Russia protested to Germany on Thursday over remarks by Finance Minister Wolfgang Schaeuble likening Russia's annexation of Crimea to Nazi Germany's expansion under Hitler.
"We consider such pseudo-historical references by the German minister provocative," the Russian Foreign Ministry said in a statement. "The comparisons by him are a gross manipulation of historic facts."
The strongly worded retort showed how far the Crimean crisis has strained relations between Russia and Germany, the leading European Union power and the one with the closest ties to Moscow.

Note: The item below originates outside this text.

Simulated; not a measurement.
{"formula": "Zr3RuIr2Ga3", "space_group": "P-62m", "property": "Mössbauer parameters", "of": {"nucleus": "99Ru"}, "method": {"name": "r²SCAN", "program": "dft", "known_error": "In our tests its isomer shifts missed 11 measured ones by 0.06 mm/s on average, of a range of 1.9."}, "notes": ["The parameters are for atoms at rest. Velocities are for the γ ray of 89.4 keV. The coupling is eQVzz, for the excited level's tabulated quadrupole moment Q of +231 mb (Stone, IAEA, INDC(NDS)-0833, 2021).", "The isomer shift is against Ru metal, from the density at the nucleus by a straight line that is fitted to the measured shifts of 11 sites. Four of those are complex ions, which we calculated in salts of our own choice. We haven't compared this nucleus's calculated couplings with measured ones.", "Spin–orbit coupling is left out, which can move the gradients at and beside Ir. In our tests it moved some heavy elements' by next to nothing, and Bi's in Bi₂Se₃ by over half."], "structure": {"cell": {"a": 7.359, "c": 3.242}, "sites": [["Zr", "3f", 0.3873, 0, 0], ["Ru", "1a", 0, 0, 0], ["Ir", "2d", "1/3", "2/3", 0.5], ["Ga", "3g", 0.7239, 0, 0.5]], "relaxed_in": "r²SCAN", "starting_structure": "a calculated one from the Open Quantum Materials Database"}, "values": {"sites": {"Ru": {"isomer_shift_mm_per_s": -0.39, "quadrupole_coupling_mm_per_s": 1.24, "Vzz_1e21_V_per_m2": 16.0, "asymmetry": 0, "Vzz_axis": "along c"}}}, "ground_state": {"method": "r²SCAN", "program": "dft", "energy_above_hull_meV_per_atom": 0, "magnetic_order": "none"}, "notes_on_the_results": {"notes": ["By Löwdin's projections, Ru's d orbitals hold 7.46 electrons, and dxy + dx²−y² − (dxz + dyz)/2 − dz² is +0.27, with z along the axis of Vzz. These counts move charge from anions to cations, so they compare only between sites with like neighbours, and to about 0.03 electron. A positive imbalance makes Vzz more positive, but uneven p orbitals, which aren't counted, often outweigh it."]}, "run_times": {"this_property": ["r²SCAN single point with electric field gradients (9 atoms, 3,025 k-points): 19 s on 16 vCPUs (AMD EPYC).", "r²SCAN single point with electric field gradients (9 atoms, 1,620 k-points): 39 s on 4 vCPUs (AMD EPYC).", "r²SCAN single point (9 atoms, 735 k-points): 28 s on 4 vCPUs (AMD EPYC).", "Together these used 9.5 vCPU-minutes."]}}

While Chancellor Angela Merkel has distanced herself from Schaeuble's comments, she has pushed for a robust EU response to the seizure of the Crimean peninsula from Ukraine last month.
Russia conveyed its unhappiness to German Ambassador Ruediger von Fritsch who, according to the German Foreign Ministry, was making his inaugural visit to the ministry in Moscow.
Speaking on Monday to a group of students, Schaeuble referred to the arguments used by President Vladimir Putin to justify the annexation of Crimea. Putin cited the need to protect ethnic Russians in Ukraine, something Schaeuble said reminded him of Hitler's vows to protect ethnic Germans in the Sudetenland region of Czechoslovakia in 1938.
"We know all about that from history," the minister said. "Those are the methods that Hitler used to take over the Sudetenland."
Hitler first annexed parts of Czechoslovakia where some 3 million German-speakers were living, and a year later invaded the rest of the country.
German leaders rarely made comparisons with the Nazi era. Schaeuble's spokesman later denied that he had equated Russia with Hitler's Third Reich, but said the minister had made clear Moscow's actions in Ukraine were in violation of international law.